What the task requires — Every line below needs to be returned exactly as written.
● ● ● ● ● ● ●
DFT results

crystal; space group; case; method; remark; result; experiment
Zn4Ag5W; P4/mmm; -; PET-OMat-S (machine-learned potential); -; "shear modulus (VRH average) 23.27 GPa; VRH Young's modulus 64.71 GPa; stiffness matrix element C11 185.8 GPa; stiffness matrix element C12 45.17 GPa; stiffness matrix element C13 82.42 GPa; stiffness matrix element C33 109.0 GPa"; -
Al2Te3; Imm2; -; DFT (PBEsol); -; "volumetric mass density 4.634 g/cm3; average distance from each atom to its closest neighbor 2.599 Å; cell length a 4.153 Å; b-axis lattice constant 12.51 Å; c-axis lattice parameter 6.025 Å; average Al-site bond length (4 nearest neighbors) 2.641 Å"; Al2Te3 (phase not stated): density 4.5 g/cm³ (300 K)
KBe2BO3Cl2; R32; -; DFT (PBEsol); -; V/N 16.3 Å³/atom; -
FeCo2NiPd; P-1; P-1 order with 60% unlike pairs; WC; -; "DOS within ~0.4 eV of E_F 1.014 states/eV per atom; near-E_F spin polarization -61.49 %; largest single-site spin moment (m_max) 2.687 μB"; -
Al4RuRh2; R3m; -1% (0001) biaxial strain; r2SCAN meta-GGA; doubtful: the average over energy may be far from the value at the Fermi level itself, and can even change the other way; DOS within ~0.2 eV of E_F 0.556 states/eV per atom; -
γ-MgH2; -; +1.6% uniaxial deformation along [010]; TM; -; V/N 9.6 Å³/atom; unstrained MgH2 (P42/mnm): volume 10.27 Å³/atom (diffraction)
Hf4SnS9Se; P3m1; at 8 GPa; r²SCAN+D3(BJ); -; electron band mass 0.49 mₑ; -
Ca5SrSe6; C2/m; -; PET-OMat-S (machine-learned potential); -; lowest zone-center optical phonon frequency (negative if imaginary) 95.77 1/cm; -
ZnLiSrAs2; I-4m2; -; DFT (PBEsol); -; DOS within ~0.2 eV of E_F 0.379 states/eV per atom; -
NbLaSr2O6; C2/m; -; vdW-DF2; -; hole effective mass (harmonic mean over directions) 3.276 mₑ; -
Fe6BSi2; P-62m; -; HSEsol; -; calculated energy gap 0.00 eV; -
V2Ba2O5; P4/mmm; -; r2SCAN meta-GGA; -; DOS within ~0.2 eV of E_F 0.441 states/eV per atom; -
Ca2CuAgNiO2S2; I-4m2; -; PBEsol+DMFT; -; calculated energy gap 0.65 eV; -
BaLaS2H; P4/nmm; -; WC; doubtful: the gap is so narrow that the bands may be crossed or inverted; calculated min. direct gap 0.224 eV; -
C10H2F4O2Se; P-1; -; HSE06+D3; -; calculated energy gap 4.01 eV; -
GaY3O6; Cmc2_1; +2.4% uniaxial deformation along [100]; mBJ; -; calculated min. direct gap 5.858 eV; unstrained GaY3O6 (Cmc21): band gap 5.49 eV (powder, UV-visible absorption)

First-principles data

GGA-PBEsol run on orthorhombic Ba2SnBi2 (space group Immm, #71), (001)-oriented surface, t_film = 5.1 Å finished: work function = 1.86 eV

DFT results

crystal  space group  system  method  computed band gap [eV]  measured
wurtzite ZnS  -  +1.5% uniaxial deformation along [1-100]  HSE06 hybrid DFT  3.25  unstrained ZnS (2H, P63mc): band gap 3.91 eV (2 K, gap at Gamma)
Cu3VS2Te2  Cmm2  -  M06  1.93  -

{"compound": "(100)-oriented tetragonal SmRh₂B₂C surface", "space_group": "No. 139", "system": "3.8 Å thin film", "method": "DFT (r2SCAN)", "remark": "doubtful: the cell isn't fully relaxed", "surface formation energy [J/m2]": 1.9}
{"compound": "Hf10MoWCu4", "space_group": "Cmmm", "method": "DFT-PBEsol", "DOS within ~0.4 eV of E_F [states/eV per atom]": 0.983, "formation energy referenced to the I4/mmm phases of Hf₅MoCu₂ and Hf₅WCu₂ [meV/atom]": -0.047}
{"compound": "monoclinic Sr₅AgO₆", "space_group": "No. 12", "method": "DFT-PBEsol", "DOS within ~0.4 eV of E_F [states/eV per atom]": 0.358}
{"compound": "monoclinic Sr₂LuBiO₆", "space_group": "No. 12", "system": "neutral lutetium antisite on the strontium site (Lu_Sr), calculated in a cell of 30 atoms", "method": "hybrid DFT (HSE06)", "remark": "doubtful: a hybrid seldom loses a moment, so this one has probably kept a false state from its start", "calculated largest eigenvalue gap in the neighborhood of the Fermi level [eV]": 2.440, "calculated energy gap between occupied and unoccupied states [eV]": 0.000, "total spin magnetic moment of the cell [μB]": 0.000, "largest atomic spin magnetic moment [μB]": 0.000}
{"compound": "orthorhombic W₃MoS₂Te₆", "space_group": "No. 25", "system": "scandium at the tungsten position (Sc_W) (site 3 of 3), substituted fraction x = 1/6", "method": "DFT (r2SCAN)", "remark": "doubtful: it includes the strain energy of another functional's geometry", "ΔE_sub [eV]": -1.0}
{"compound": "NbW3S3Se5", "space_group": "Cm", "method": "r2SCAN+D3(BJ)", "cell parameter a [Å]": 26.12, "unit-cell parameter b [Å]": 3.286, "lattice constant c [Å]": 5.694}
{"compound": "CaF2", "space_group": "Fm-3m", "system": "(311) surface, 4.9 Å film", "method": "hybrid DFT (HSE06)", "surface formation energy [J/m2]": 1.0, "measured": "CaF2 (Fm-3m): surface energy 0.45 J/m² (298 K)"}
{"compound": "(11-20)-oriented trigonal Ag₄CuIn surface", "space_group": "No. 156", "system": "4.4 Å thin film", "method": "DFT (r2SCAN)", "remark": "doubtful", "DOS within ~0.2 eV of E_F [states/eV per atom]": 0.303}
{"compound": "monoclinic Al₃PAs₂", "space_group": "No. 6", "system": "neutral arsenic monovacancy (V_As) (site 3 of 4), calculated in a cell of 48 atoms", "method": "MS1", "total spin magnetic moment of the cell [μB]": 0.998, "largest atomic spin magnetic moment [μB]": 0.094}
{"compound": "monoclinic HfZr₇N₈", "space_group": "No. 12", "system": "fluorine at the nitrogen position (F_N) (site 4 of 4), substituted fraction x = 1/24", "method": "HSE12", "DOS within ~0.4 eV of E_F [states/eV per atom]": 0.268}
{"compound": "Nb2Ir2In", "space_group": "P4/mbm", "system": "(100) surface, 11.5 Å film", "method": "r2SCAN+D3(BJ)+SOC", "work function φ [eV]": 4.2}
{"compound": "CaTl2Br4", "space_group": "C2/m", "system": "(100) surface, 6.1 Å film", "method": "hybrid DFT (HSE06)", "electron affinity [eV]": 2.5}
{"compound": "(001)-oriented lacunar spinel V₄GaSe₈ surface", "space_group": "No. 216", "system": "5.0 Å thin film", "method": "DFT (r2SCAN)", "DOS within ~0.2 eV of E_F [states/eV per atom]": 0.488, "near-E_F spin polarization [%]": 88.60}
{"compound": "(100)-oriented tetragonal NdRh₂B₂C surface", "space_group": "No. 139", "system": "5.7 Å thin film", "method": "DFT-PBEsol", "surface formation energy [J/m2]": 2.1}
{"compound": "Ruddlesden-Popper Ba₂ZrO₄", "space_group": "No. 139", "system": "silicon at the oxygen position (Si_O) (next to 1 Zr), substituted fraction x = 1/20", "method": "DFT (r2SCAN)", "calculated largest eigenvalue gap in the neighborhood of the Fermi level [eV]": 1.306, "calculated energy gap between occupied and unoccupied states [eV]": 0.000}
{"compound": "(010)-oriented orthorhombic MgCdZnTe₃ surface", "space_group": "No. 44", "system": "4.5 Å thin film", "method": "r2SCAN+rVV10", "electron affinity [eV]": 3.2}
● ● ● ● ● ● ●
The completed task —
DFT results

crystal; space group; case; method; remark; result; experiment
Zn4Ag5W; P4/mmm; -; PET-OMat-S (machine-learned potential); -; "shear modulus (VRH average) 23.27 GPa; VRH Young's modulus 64.71 GPa; stiffness matrix element C11 185.8 GPa; stiffness matrix element C12 45.17 GPa; stiffness matrix element C13 82.42 GPa; stiffness matrix element C33 109.0 GPa"; -
Al2Te3; Imm2; -; DFT (PBEsol); -; "volumetric mass density 4.634 g/cm3; average distance from each atom to its closest neighbor 2.599 Å; cell length a 4.153 Å; b-axis lattice constant 12.51 Å; c-axis lattice parameter 6.025 Å; average Al-site bond length (4 nearest neighbors) 2.641 Å"; Al2Te3 (phase not stated): density 4.5 g/cm³ (300 K)
KBe2BO3Cl2; R32; -; DFT (PBEsol); -; V/N 16.3 Å³/atom; -
FeCo2NiPd; P-1; P-1 order with 60% unlike pairs; WC; -; "DOS within ~0.4 eV of E_F 1.014 states/eV per atom; near-E_F spin polarization -61.49 %; largest single-site spin moment (m_max) 2.687 μB"; -
Al4RuRh2; R3m; -1% (0001) biaxial strain; r2SCAN meta-GGA; doubtful: the average over energy may be far from the value at the Fermi level itself, and can even change the other way; DOS within ~0.2 eV of E_F 0.556 states/eV per atom; -
γ-MgH2; -; +1.6% uniaxial deformation along [010]; TM; -; V/N 9.6 Å³/atom; unstrained MgH2 (P42/mnm): volume 10.27 Å³/atom (diffraction)
Hf4SnS9Se; P3m1; at 8 GPa; r²SCAN+D3(BJ); -; electron band mass 0.49 mₑ; -
Ca5SrSe6; C2/m; -; PET-OMat-S (machine-learned potential); -; lowest zone-center optical phonon frequency (negative if imaginary) 95.77 1/cm; -
ZnLiSrAs2; I-4m2; -; DFT (PBEsol); -; DOS within ~0.2 eV of E_F 0.379 states/eV per atom; -
NbLaSr2O6; C2/m; -; vdW-DF2; -; hole effective mass (harmonic mean over directions) 3.276 mₑ; -
Fe6BSi2; P-62m; -; HSEsol; -; calculated energy gap 0.00 eV; -
V2Ba2O5; P4/mmm; -; r2SCAN meta-GGA; -; DOS within ~0.2 eV of E_F 0.441 states/eV per atom; -
Ca2CuAgNiO2S2; I-4m2; -; PBEsol+DMFT; -; calculated energy gap 0.65 eV; -
BaLaS2H; P4/nmm; -; WC; doubtful: the gap is so narrow that the bands may be crossed or inverted; calculated min. direct gap 0.224 eV; -
C10H2F4O2Se; P-1; -; HSE06+D3; -; calculated energy gap 4.01 eV; -
GaY3O6; Cmc2_1; +2.4% uniaxial deformation along [100]; mBJ; -; calculated min. direct gap 5.858 eV; unstrained GaY3O6 (Cmc21): band gap 5.49 eV (powder, UV-visible absorption)

First-principles data

GGA-PBEsol run on orthorhombic Ba2SnBi2 (space group Immm, #71), (001)-oriented surface, t_film = 5.1 Å finished: work function = 1.86 eV

DFT results

crystal  space group  system  method  computed band gap [eV]  measured
wurtzite ZnS  -  +1.5% uniaxial deformation along [1-100]  HSE06 hybrid DFT  3.25  unstrained ZnS (2H, P63mc): band gap 3.91 eV (2 K, gap at Gamma)
Cu3VS2Te2  Cmm2  -  M06  1.93  -

{"compound": "(100)-oriented tetragonal SmRh₂B₂C surface", "space_group": "No. 139", "system": "3.8 Å thin film", "method": "DFT (r2SCAN)", "remark": "doubtful: the cell isn't fully relaxed", "surface formation energy [J/m2]": 1.9}
{"compound": "Hf10MoWCu4", "space_group": "Cmmm", "method": "DFT-PBEsol", "DOS within ~0.4 eV of E_F [states/eV per atom]": 0.983, "formation energy referenced to the I4/mmm phases of Hf₅MoCu₂ and Hf₅WCu₂ [meV/atom]": -0.047}
{"compound": "monoclinic Sr₅AgO₆", "space_group": "No. 12", "method": "DFT-PBEsol", "DOS within ~0.4 eV of E_F [states/eV per atom]": 0.358}
{"compound": "monoclinic Sr₂LuBiO₆", "space_group": "No. 12", "system": "neutral lutetium antisite on the strontium site (Lu_Sr), calculated in a cell of 30 atoms", "method": "hybrid DFT (HSE06)", "remark": "doubtful: a hybrid seldom loses a moment, so this one has probably kept a false state from its start", "calculated largest eigenvalue gap in the neighborhood of the Fermi level [eV]": 2.440, "calculated energy gap between occupied and unoccupied states [eV]": 0.000, "total spin magnetic moment of the cell [μB]": 0.000, "largest atomic spin magnetic moment [μB]": 0.000}
{"compound": "orthorhombic W₃MoS₂Te₆", "space_group": "No. 25", "system": "scandium at the tungsten position (Sc_W) (site 3 of 3), substituted fraction x = 1/6", "method": "DFT (r2SCAN)", "remark": "doubtful: it includes the strain energy of another functional's geometry", "ΔE_sub [eV]": -1.0}
{"compound": "NbW3S3Se5", "space_group": "Cm", "method": "r2SCAN+D3(BJ)", "cell parameter a [Å]": 26.12, "unit-cell parameter b [Å]": 3.286, "lattice constant c [Å]": 5.694}
{"compound": "CaF2", "space_group": "Fm-3m", "system": "(311) surface, 4.9 Å film", "method": "hybrid DFT (HSE06)", "surface formation energy [J/m2]": 1.0, "measured": "CaF2 (Fm-3m): surface energy 0.45 J/m² (298 K)"}
{"compound": "(11-20)-oriented trigonal Ag₄CuIn surface", "space_group": "No. 156", "system": "4.4 Å thin film", "method": "DFT (r2SCAN)", "remark": "doubtful", "DOS within ~0.2 eV of E_F [states/eV per atom]": 0.303}
{"compound": "monoclinic Al₃PAs₂", "space_group": "No. 6", "system": "neutral arsenic monovacancy (V_As) (site 3 of 4), calculated in a cell of 48 atoms", "method": "MS1", "total spin magnetic moment of the cell [μB]": 0.998, "largest atomic spin magnetic moment [μB]": 0.094}
{"compound": "monoclinic HfZr₇N₈", "space_group": "No. 12", "system": "fluorine at the nitrogen position (F_N) (site 4 of 4), substituted fraction x = 1/24", "method": "HSE12", "DOS within ~0.4 eV of E_F [states/eV per atom]": 0.268}
{"compound": "Nb2Ir2In", "space_group": "P4/mbm", "system": "(100) surface, 11.5 Å film", "method": "r2SCAN+D3(BJ)+SOC", "work function φ [eV]": 4.2}
{"compound": "CaTl2Br4", "space_group": "C2/m", "system": "(100) surface, 6.1 Å film", "method": "hybrid DFT (HSE06)", "electron affinity [eV]": 2.5}
{"compound": "(001)-oriented lacunar spinel V₄GaSe₈ surface", "space_group": "No. 216", "system": "5.0 Å thin film", "method": "DFT (r2SCAN)", "DOS within ~0.2 eV of E_F [states/eV per atom]": 0.488, "near-E_F spin polarization [%]": 88.60}
{"compound": "(100)-oriented tetragonal NdRh₂B₂C surface", "space_group": "No. 139", "system": "5.7 Å thin film", "method": "DFT-PBEsol", "surface formation energy [J/m2]": 2.1}
{"compound": "Ruddlesden-Popper Ba₂ZrO₄", "space_group": "No. 139", "system": "silicon at the oxygen position (Si_O) (next to 1 Zr), substituted fraction x = 1/20", "method": "DFT (r2SCAN)", "calculated largest eigenvalue gap in the neighborhood of the Fermi level [eV]": 1.306, "calculated energy gap between occupied and unoccupied states [eV]": 0.000}
{"compound": "(010)-oriented orthorhombic MgCdZnTe₃ surface", "space_group": "No. 44", "system": "4.5 Å thin film", "method": "r2SCAN+rVV10", "electron affinity [eV]": 3.2}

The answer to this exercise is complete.